2

I am trying to minimize a function that outputs chi-square via scipy and find the mu,sigma,normc that provide the best fit for a Gaussian overlay.

from math import exp
from math import pi
from scipy.integrate import quad
from scipy.optimize import minimize
from scipy.stats import chisquare
import numpy as np

# guess intitial values for minimized chi-square
mu, sigma = np.mean(mydata), np.std(mydata) # mydata is my data points
normc = 1/(sigma * (2*pi)**(1/2)) 

gauss = lambda x: normc * exp( (-1) * (x - mu)**2 / ( 2 * (sigma **2) ) ) # Gaussian Distribution

# assume I have pre-defined bin-boundaries as a list called binbound

def expvalperbin(binbound,mu,sigma,normc):
    # calculates expectation value per bin
    ans = []
    for index in range(len(binbound)):
        if index != len(binbound)-1:
            ans.append( quad( gauss, binbound[index], binbound[index+1])[0] )
    return ans

expvalguess = expvalperbin(binbound,mu,sig,normc)
obsval = countperbin(binbound,mydata)
arglist = [mu,sig,norm]

def chisquareopt(obslist,explist):
    return chisquare(obslist,explist)[0]

chisquareguess = chisquareopt((obsval,expvalguess), expvalguess, args=arglist)

result = minimize( chisquareopt(obsval,expvalguess), chisquareguess   )
print(result)

Running this code provides me with this error:

TypeError: chisquareopt() got an unexpected keyword argument 'args'

I have a few questions:

1) How can I write a function to allow arguments to be passed through to my function chisquareopt?

2) How can I tell if scipy will optimize parameters [mu, sigma, normc] that give the minimum chi-square? How could I find these parameters from the optimization?

3) It is difficult to know if I'm making progress here or not. Am I on the right track?

EDIT: If it is relevant, I have a function that inputs [mu, sigma, normc] and outputs a list of sublists, each sublist containing a possible combination of [mu, sigma, normc] (where the outer list covers all possible combinations of parameters within specified ranges).

2 Answers2

3

Typically these scipy functions pass the args tuple of values to your code unchanged. I should double check the code, but with

minimize(myfunc, x0, args=(y,z))

def myfunc(x, y, z): 
   <do something>

minimize takes the current value of the variable x (scalar or array, depending on what x0 looks like), and the args parameter, and constructs

args = tuple(x) + args
myfunc(*args)

In other words, it joins the args tuple with the iteration variable and passes it to your function. Thus any intermediate function definition need to work with that pattern.

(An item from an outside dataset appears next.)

Al₄P₃SnSr₂ in No. 38; ML-DFT-r2SCAN; electrical resistivity times electron mean free path (ρ·λ) for transport along the best axis: 19.2 ×10⁻¹⁶ Ω m²
SrTi₂V₂Zr₂ in No. 12; ML-DFT-r2SCAN; electrical resistivity times electron mean free path (ρ·λ) for transport along the best axis: 17.6 ×10⁻¹⁶ Ω m²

To illustrate, define a function that takes a generic args tuple.

In [665]: from scipy.optimize import minimize
In [666]: def myfunc(*args):
     ...:     print(args)
     ...:     return np.abs(args[0])**2
     ...: 
In [667]: myfunc(1,2,3)
(1, 2, 3)
Out[667]: 1
In [668]: myfunc(2,2,3)
(2, 2, 3)
Out[668]: 4
In [669]: minimize(myfunc, 10, args=(2,3))
(array([ 10.]), 2, 3)
(array([ 10.00000001]), 2, 3)
(array([ 10.]), 2, 3)
(array([ 8.99]), 2, 3)
....
(array([-0.00000003]), 2, 3)
Out[669]: 
      fun: 1.7161984122524196e-15
 hess_inv: array([[ 0.50000001]])
      jac: array([-0.00000007])
  message: 'Optimization terminated successfully.'
     nfev: 15
      nit: 4
     njev: 5
   status: 0
  success: True
        x: array([-0.00000004])

(deleted discussion on the confusion regarding which parameters are being minimized. See other answer or my edit history)

hpaulj
  • 221,503
  • 14
  • 230
  • 353
  • So I should create tuple(mu,sigma,normc)? Or should I create a tuple of all possible combinations of (mu,sigma,normc)? –  Feb 27 '17 at 17:50
  • I've added a simple example. I'll have to think more about the combinations question. – hpaulj Feb 27 '17 at 17:57
  • I don't understand the function of `mu,sigma,normc`. Are they parameters that control the minimization over some other variable (the `binbound`), or are they variables that you want to optimize (choose the best combination)? – hpaulj Feb 27 '17 at 19:52
  • I would like to choose the best combination of mu,sigma,normc that produce the minimum chi-square. Basically, I calculate the mean and stdev of my data to estimate a guess value for each parameter. These parameters are then thrown into the function expvalperbin, which calculates the expectation values. The expectation value per bin is equivalent to the area under the curve per bin; here, per bin defines the bounds of integration and the expectation value per bin is appended into a list. There is a separate list of equal length, each element of which is the number of occurrences of ... –  Feb 27 '17 at 19:57
  • ... my data points per bin. With a list of expectation guess values that correspond to unchanging observed multiplicities per bin, I can now calculate a guess for my chi-square. I'd like to minimize chi-square by varying [mu,sigma,normc] about their values, which is difficult as they affect the distribution function that is integrated over binbounds for expectation values (hence the structure of my functions). My histogram bins are defined as the list of binborders, for which I want to overlay the best possible fit via chi-square. –  Feb 27 '17 at 20:03
3

I've simplified your problem somewhat to give you an idea on your question 2).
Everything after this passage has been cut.